[Date Prev][Date Next][Thread Prev][Thread Next][Date Index][Thread Index]
Re: BUG in sort --numeric-sort --unique
From: |
Kaz Kylheku (Coreutils) |
Subject: |
Re: BUG in sort --numeric-sort --unique |
Date: |
Thu, 13 Feb 2020 15:32:35 -0800 |
User-agent: |
Roundcube Webmail/0.9.2 |
On 2020-02-13 14:00, Stefano Pederzani wrote:
In fact, separating the parameters:
# cat controllareARCHIVIO_2020/02/controllare20200213.txt | sort -u |
sort -n | wc -l
1262
we workaround the bug.
My own experiment shows confirms things to be reasonable.
When -n and -u are combined, then uniqueness is based no numeric
equivalence. Since numeric equivalence is weaker, de-duplication
based on numeric equivalence can cull out more records than
de-duplication based on textual equivalence.

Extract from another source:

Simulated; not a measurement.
{"material": "amorphous Al₀.₉B₀.₁O₁.₅ on GaN", "family": "amorphous insulators on GaN and silicon carbide", "design": {"channel": "GaN", "host": "Al", "guest": "B", "share": 0.1, "nitrogen": 0}, "what": "one periodic stack of amorphous Al₀.₉B₀.₁O₁.₅ and GaN(0001), with two interfaces", "formula": "Al47Ga120B5H18N120O87", "method": "Quenched from the melt with the learned potential PET-MAD, and partly relaxed in r²SCAN with the channel's inner planes held. The barriers use this stack's line-up, HSE06 edges for the channel, and dielectric-dependent PBE0 edges for the vibrating glass. The channel is two mirrored halves, whose backs are capped with hydrogen and face each other across a gap.", "check_against_measurements": {"summary": "Barriers for holes were compared with 18 photoemission values from three groups, mostly of simple oxides on GaN. A change of insulator within one group's values was 0.63 eV off, against 1.03 eV for predicting no change, but among the metal oxides alone it was hardly better than predicting no change. Barriers for electrons failed the same check (1.6 eV off, no better than no change), and oxynitrides, the interface's own dipole and the other properties are unchecked.", "properties": {"barrier for holes": {"bar": "missed, with an error in a change of 0.63 eV, where 0.5 was allowed and predicting no change gives 1.03", "least_change_taken_as_resolved": "0.65 eV"}}, "failed": {"barrier for electrons": "an error in a change of 1.63 eV, against a bar of 0.50 and 1.60 for predicting no change"}}, "known_limit": "Against 12 measured cases on GaN and SiC, ten of this method's conduction edges were within about 0.8 eV, as often high as low. MgO's was about 3 eV too low, and that of an oxide of Al and Ti 1.5 eV too high. So a change in the barrier for electrons between insulators was no better than predicting none.", "caveats": ["By our own rule, a cell is partly crystallised if its cations' strongest Bragg peak is over half a perfect crystal's. Glassy ones have 0.15 to 0.4 of it, and some lie between.", "The hybrid's gaps of these glasses can miss those of real films by about 2 eV either way. Silica's is 9.9 eV against a measured 8.9 (Afanas'ev and Stesmans, 2000), and MgO's barriers on GaN are 2.3 eV for holes and 0.1 for electrons, against a measured 1.2 and 2.8 (Supardan and colleagues, 2019)."], "against_photoemission": "This very pair wasn't compared. In the check's Al₂O₃ on GaN, the insulator's conduction edge over the channel's valence edge is 0.13 eV above the median of 3 series of measurements (whose values span 0.8 eV), and the barrier for holes is within 0.1 eV of the median of 2 series of measurements (whose values span 0.8 eV). This design may miss by another amount.", "quench_ps": 13.8, "partly_crystallised": false, "strongest_bragg_peak_of_the_cations": 0.19, "barriers_ev": {"electrons": 2.983, "holes": 1.235}, "r2scan_gap_at_one_k_point_ev": 1.749, "largest_force_left_ev_angstrom": 0.107, "structure_from_learned_potential": {"lattice_angstrom": [[9.567, 5.524, 0.0], [-9.567, 5.524, 0.0], [0.0, 0.0, 45.212]], "sites_fractional": [["Ga", 0.0072, 0.5044, 0.6213], ["Ga", 0.167, 0.8358, 0.6188], ["Ga", 0.0002, 0.9992, 0.6219], ["Ga", 0.172, 0.3364, 0.6236], ["Ga", 0.3332, 0.6749, 0.6206], ["Ga", 0.3371, 0.1666, 0.6212], ["Ga", 0.5087, 0.5037, 0.621], ["Ga", 0.6596, 0.8305, 0.6215], ["Ga", 0.5067, 0.006, 0.6164], ["Ga", 0.6694, 0.3348, 0.6174], ["Ga", 0.8376, 0.6709, 0.6176], ["Ga", 0.8401, 0.1745, 0.6198], ["N", 0.1655, 0.6691, 0.6052], ["N", 0.3357, 0.0005, 0.6055], ["N", 0.1679, 0.169, 0.6083], ["N", 0.3379, 0.5047, 0.6095], ["N", 0.5005, 0.8356, 0.6046], ["N", 0.5011, 0.3352, 0.6061], ["N", 0.6697, 0.671, 0.6057], ["N", 0.8315, 0.0006, 0.6087], ["N", 0.6745, 0.1728, 0.6043], ["N", 0.839, 0.5018, 0.6061], ["N", 0.0022, 0.838, 0.605], ["N", 0.0092, 0.3381, 0.6068], ["Ga", 0.1663, 0.6668, 0.5627], ["Ga", 0.3331, 0.9999, 0.5626], ["Ga", 0.1666, 0.1671, 0.5641], ["Ga", 0.3336, 0.5004, 0.5643], ["Ga", 0.5001, 0.8329, 0.5624], ["Ga", 0.4995, 0.3334, 0.5629], ["Ga", 0.6666, 0.6675, 0.5628], ["Ga", 0.8327, 0.9995, 0.5641], ["Ga", 0.6681, 0.1675, 0.5618], ["Ga", 0.835, 0.5003, 0.5628], ["Ga", 0.0005, 0.8345, 0.5624], ["Ga", 0.0019, 0.3344, 0.5634], ["N", 0.0, 0.5, 0.549], ["N", 0.1667, 0.8333, 0.549], ["N", 0.0, 0.0, 0.549], ["N", 0.1667, 0.3333, 0.549], ["N", 0.3333, 0.6667, 0.549], ["N", 0.3333, 0.1667, 0.549], ["N", 0.5, 0.5, 0.549], ["N", 0.6667, 0.8333, 0.549], ["N", 0.5, 0.0, 0.549], ["N", 0.6667, 0.3333, 0.549], ["N", 0.8333, 0.6667, 0.549], ["N", 0.8333, 0.1667, 0.549], ["Ga", 0.0, 0.5, 0.5057], ["Ga", 0.1667, 0.8333, 0.5057], ["Ga", 0.0, 0.0, 0.5057], ["Ga", 0.1667, 0.3333, 0.5057], ["Ga", 0.3333, 0.6667, 0.5057], ["Ga", 0.3333, 0.1667, 0.5057], ["Ga", 0.5, 0.5, 0.5057], ["Ga", 0.6667, 0.8333, 0.5057], ["Ga", 0.5, 0.0, 0.5057], ["Ga", 0.6667, 0.3333, 0.5057], ["Ga", 0.8333, 0.6667, 0.5057], ["Ga", 0.8333, 0.1667, 0.5057], ["N", 0.1667, 0.6667, 0.4915], ["N", 0.3333, 1.0, 0.4915], ["N", 0.1667, 0.1667, 0.4915], ["N", 0.3333, 0.5, 0.4915], ["N", 0.5, 0.8333, 0.4915], ["N", 0.5, 0.3333, 0.4915], ["N", 0.6667, 0.6667, 0.4915], ["N", 0.8333, 1.0, 0.4915], ["N", 0.6667, 0.1667, 0.4915], ["N", 0.8333, 0.5, 0.4915], ["N", 0.0, 0.8333, 0.4915], ["N", 1.0, 0.3333, 0.4915], ["Ga", 0.1667, 0.6667, 0.4482], ["Ga", 0.3333, 1.0, 0.4482], ["Ga", 0.1667, 0.1667, 0.4482], ["Ga", 0.3333, 0.5, 0.4482], ["Ga", 0.5, 0.8333, 0.4482], ["Ga", 0.5, 0.3333, 0.4482], ["Ga", 0.6667, 0.6667, 0.4482], ["Ga", 0.8333, 1.0, 0.4482], ["Ga", 0.6667, 0.1667, 0.4482], ["Ga", 0.8333, 0.5, 0.4482], ["Ga", 0.0, 0.8333, 0.4482], ["Ga", 1.0, 0.3333, 0.4482], ["N", 0.0, 0.5, 0.4341], ["N", 0.1667, 0.8333, 0.4341], ["N", 0.0, 0.0, 0.4341], ["N", 0.1667, 0.3333, 0.4341], ["N", 0.3333, 0.6667, 0.4341], ["N", 0.3333, 0.1667, 0.4341], ["N", 0.5, 0.5, 0.4341], ["N", 0.6667, 0.8333, 0.4341], ["N", 0.5, 0.0, 0.4341], ["N", 0.6667, 0.3333, 0.4341], ["N", 0.8333, 0.6667, 0.4341], ["N", 0.8333, 0.1667, 0.4341], ["Ga", 0.0, 0.5, 0.3908], ["Ga", 0.1667, 0.8333, 0.3908], ["Ga", 0.0, 0.0, 0.3908], ["Ga", 0.1667, 0.3333, 0.3908], ["Ga", 0.3333, 0.6667, 0.3908], ["Ga", 0.3333, 0.1667, 0.3908], ["Ga", 0.5, 0.5, 0.3908], ["Ga", 0.6667, 0.8333, 0.3908], ["Ga", 0.5, 0.0, 0.3908], ["Ga", 0.6667, 0.3333, 0.3908], ["Ga", 0.8333, 0.6667, 0.3908], ["Ga", 0.8333, 0.1667, 0.3908], ["N", 0.1667, 0.6667, 0.3766], ["N", 0.3333, 1.0, 0.3766], ["N", 0.1667, 0.1667, 0.3766], ["N", 0.3333, 0.5, 0.3766], ["N", 0.5, 0.8333, 0.3766], ["N", 0.5, 0.3333, 0.3766], ["N", 0.6667, 0.6667, 0.3766], ["N", 0.8333, 1.0, 0.3766], ["N", 0.6667, 0.1667, 0.3766], ["N", 0.8333, 0.5, 0.3766], ["N", 0.0, 0.8333, 0.3766], ["N", 1.0, 0.3333, 0.3766], ["H", 0.3333, 1.0, 0.3541], ["H", 0.1667, 0.1667, 0.3541], ["H", 0.3333, 0.5, 0.3541], ["H", 0.5, 0.8333, 0.3541], ["H", 0.6667, 0.6667, 0.3541], ["H", 0.6667, 0.1667, 0.3541], ["H", 0.8333, 0.5, 0.3541], ["H", 0.0, 0.8333, 0.3541], ["H", 1.0, 0.3333, 0.3541], ["Ga", 0.9995, 0.4948, 0.9982], ["Ga", 0.1669, 0.8286, 0.0026], ["Ga", 0.9959, 0.9988, 0.0007], ["Ga", 0.1721, 0.3262, 0.9988], ["Ga", 0.3379, 0.6593, 0.0016], ["Ga", 0.3316, 0.1524, 0.0002], ["Ga", 0.5036, 0.4896, 0.0017], ["Ga", 0.6696, 0.827, 0.0011], ["Ga", 0.4995, 0.9868, 0.9998], ["Ga", 0.6645, 0.326, 0.0009], ["Ga", 0.838, 0.6623, 0.0025], ["Ga", 0.8309, 0.1623, 0.9962], ["N", 0.1669, 0.6578, 0.0137], ["N", 0.336, 0.991, 0.0153], ["N", 0.1685, 0.1616, 0.0145], ["N", 0.3348, 0.4902, 0.0148], ["N", 0.5034, 0.8249, 0.0153], ["N", 0.497, 0.3207, 0.0148], ["N", 0.6688, 0.6596, 0.0146], ["N", 0.8299, 0.9993, 0.0143], ["N", 0.6648, 0.1586, 0.0133], ["N", 0.8347, 0.4934, 0.0146], ["N", 0.001, 0.8336, 0.0149], ["N", 0.0026, 0.3284, 0.0109], ["Ga", 0.1664, 0.6647, 0.0574], ["Ga", 0.3344, 0.9995, 0.0579], ["Ga", 0.1673, 0.1665, 0.0573], ["Ga", 0.333, 0.4981, 0.0577], ["Ga", 0.5007, 0.8328, 0.0579], ["Ga", 0.4994, 0.3312, 0.0577], ["Ga", 0.6667, 0.6661, 0.0579], ["Ga", 0.8329, 0.0008, 0.0572], ["Ga", 0.6666, 0.165, 0.0568], ["Ga", 0.8338, 0.4988, 0.0577], ["Ga", 0.0003, 0.8343, 0.058], ["Ga", 0.0002, 0.3323, 0.0561], ["N", 0.0, 0.5, 0.0716], ["N", 0.1667, 0.8333, 0.0716], ["N", 0.0, 0.0, 0.0716], ["N", 0.1667, 0.3333, 0.0716], ["N", 0.3333, 0.6667, 0.0716], ["N", 0.3333, 0.1667, 0.0716], ["N", 0.5, 0.5, 0.0716], ["N", 0.6667, 0.8333, 0.0716], ["N", 0.5, 0.0, 0.0716], ["N", 0.6667, 0.3333, 0.0716], ["N", 0.8333, 0.6667, 0.0716], ["N", 0.8333, 0.1667, 0.0716], ["Ga", 0.0, 0.5, 0.1149], ["Ga", 0.1667, 0.8333, 0.1149], ["Ga", 0.0, 0.0, 0.1149], ["Ga", 0.1667, 0.3333, 0.1149], ["Ga", 0.3333, 0.6667, 0.1149], ["Ga", 0.3333, 0.1667, 0.1149], ["Ga", 0.5, 0.5, 0.1149], ["Ga", 0.6667, 0.8333, 0.1149], ["Ga", 0.5, 0.0, 0.1149], ["Ga", 0.6667, 0.3333, 0.1149], ["Ga", 0.8333, 0.6667, 0.1149], ["Ga", 0.8333, 0.1667, 0.1149], ["N", 0.1667, 0.6667, 0.129], ["N", 0.3333, 1.0, 0.129], ["N", 0.1667, 0.1667, 0.129], ["N", 0.3333, 0.5, 0.129], ["N", 0.5, 0.8333, 0.129], ["N", 0.5, 0.3333, 0.129], ["N", 0.6667, 0.6667, 0.129], ["N", 0.8333, 1.0, 0.129], ["N", 0.6667, 0.1667, 0.129], ["N", 0.8333, 0.5, 0.129], ["N", 0.0, 0.8333, 0.129], ["N", 1.0, 0.3333, 0.129], ["Ga", 0.1667, 0.6667, 0.1723], ["Ga", 0.3333, 1.0, 0.1723], ["Ga", 0.1667, 0.1667, 0.1723], ["Ga", 0.3333, 0.5, 0.1723], ["Ga", 0.5, 0.8333, 0.1723], ["Ga", 0.5, 0.3333, 0.1723], ["Ga", 0.6667, 0.6667, 0.1723], ["Ga", 0.8333, 1.0, 0.1723], ["Ga", 0.6667, 0.1667, 0.1723], ["Ga", 0.8333, 0.5, 0.1723], ["Ga", 0.0, 0.8333, 0.1723], ["Ga", 1.0, 0.3333, 0.1723], ["N", 0.0, 0.5, 0.1865], ["N", 0.1667, 0.8333, 0.1865], ["N", 0.0, 0.0, 0.1865], ["N", 0.1667, 0.3333, 0.1865], ["N", 0.3333, 0.6667, 0.1865], ["N", 0.3333, 0.1667, 0.1865], ["N", 0.5, 0.5, 0.1865], ["N", 0.6667, 0.8333, 0.1865], ["N", 0.5, 0.0, 0.1865], ["N", 0.6667, 0.3333, 0.1865], ["N", 0.8333, 0.6667, 0.1865], ["N", 0.8333, 0.1667, 0.1865], ["Ga", 0.0, 0.5, 0.2298], ["Ga", 0.1667, 0.8333, 0.2298], ["Ga", 0.0, 0.0, 0.2298], ["Ga", 0.1667, 0.3333, 0.2298], ["Ga", 0.3333, 0.6667, 0.2298], ["Ga", 0.3333, 0.1667, 0.2298], ["Ga", 0.5, 0.5, 0.2298], ["Ga", 0.6667, 0.8333, 0.2298], ["Ga", 0.5, 0.0, 0.2298], ["Ga", 0.6667, 0.3333, 0.2298], ["Ga", 0.8333, 0.6667, 0.2298], ["Ga", 0.8333, 0.1667, 0.2298], ["N", 0.1667, 0.6667, 0.2439], ["N", 0.3333, 1.0, 0.2439], ["N", 0.1667, 0.1667, 0.2439], ["N", 0.3333, 0.5, 0.2439], ["N", 0.5, 0.8333, 0.2439], ["N", 0.5, 0.3333, 0.2439], ["N", 0.6667, 0.6667, 0.2439], ["N", 0.8333, 1.0, 0.2439], ["N", 0.6667, 0.1667, 0.2439], ["N", 0.8333, 0.5, 0.2439], ["N", 0.0, 0.8333, 0.2439], ["N", 1.0, 0.3333, 0.2439], ["H", 0.3333, 1.0, 0.2665], ["H", 0.1667, 0.1667, 0.2665], ["H", 0.3333, 0.5, 0.2665], ["H", 0.5, 0.8333, 0.2665], ["H", 0.6667, 0.6667, 0.2665], ["H", 0.6667, 0.1667, 0.2665], ["H", 0.8333, 0.5, 0.2665], ["H", 0.0, 0.8333, 0.2665], ["H", 1.0, 0.3333, 0.2665], ["O", 0.5024, 0.4782, 0.8625], ["O", 0.8533, 0.2291, 0.6602], ["O", 0.5881, 0.6531, 0.7193], ["O", 0.5083, 0.8342, 0.7099], ["Al", 0.0211, 0.4082, 0.8564], ["O", 0.5622, 0.5186, 0.6611], ["Al", 0.8621, 0.212, 0.7286], ["O", 0.9697, 0.4981, 0.9557], ["O", 0.8964, 0.1074, 0.9062], ["O", 0.8382, 0.6535, 0.6583], ["O", 0.6841, 0.0316, 0.862], ["O", 0.1687, 0.423, 0.8345], ["Al", 0.5662, 0.6009, 0.8902], ["Al", 0.0327, 0.709, 0.857], ["O", 0.0008, 0.3536, 0.8954], ["Al", 0.9986, 0.0308, 0.6977], ["O", 0.0244, 0.9285, 0.7646], ["Al", 0.2725, 0.6228, 0.8386], ["O", 0.7007, 0.8272, 0.9604], ["O", 0.2826, 0.3236, 0.7116], ["O", 0.6094, 0.8847, 0.914], ["O", 0.6725, 0.3366, 0.9602], ["O", 0.2884, 0.0957, 0.9609], ["B", 0.9689, 0.0394, 0.8107], ["Al", 0.8188, 0.335, 0.9403], ["O", 0.3206, 0.7429, 0.6571], ["O", 0.1519, 0.0692, 0.9109], ["Al", 0.3116, 0.8428, 0.8846], ["O", 0.2477, 0.9608, 0.8056], ["O", 0.0091, 0.6223, 0.7675], ["Al", 0.8607, 0.8427, 0.7502], ["Al", 0.6007, 0.402, 0.9324], ["O", 0.8573, 0.8655, 0.9173], ["O", 0.8443, 0.6228, 0.865], ["Al", 0.0093, 0.3523, 0.6804], ["Al", 0.7929, 0.9823, 0.932], ["O", 0.7517, 0.1536, 0.7592], ["O",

$ printf "0\n00\n000\n" | sort -u
0
00
000
$ printf "0\n00\n000\n" | sort -n
0
00
000
$ printf "0\n00\n000\n" | sort -nu
0
$ printf "0\n00\n000\n" | sort -n | sort -u
0
00
000
$ printf "0\n00\n000\n" | sort -u | sort -n
0
00
000
As you can see, sort -nu is not equivalent to any combination
of sort -n and sort -u. sort -nu has de-duplicated a file of
different "spellings" of zero down to a single entry.
sort -u may not de-duplicate these entries because "0"
is textually different from "00".
Every line is only something like "1.2.3.4".
Unfortunately, "sort -n" will probably not do what you think with
this data.
Please read sort's GNU Info documentation; the man page lacks
detail about what numeric sorting means.
Also, the POSIX standard's description of -n:
https://pubs.opengroup.org/onlinepubs/9699919799/utilities/sort.html
In short, what -n does is recognize a *prefix* of each line as a number
according to a pattern that includes optional blanks, an optional sign,
digits, a radix character, and digit group separators.
-n does not deal with compound numeric identifiers like 1.2.3.4.
Basically 1.2.3.4 and 1.2.4.4 both look like the number 1.2.
$ sort -nu
1.2.3.4
1.2.4.4
1.2.5.6
[Ctrl-D][Enter]
1.2.3.4
Oops! This result is correct; under numeric sort (-n), all these lines
are considered to have the key 1.2. And if we de-duplicatd based on
that,
they are all considered to be duplicates; they de-duplicate down to
a single line.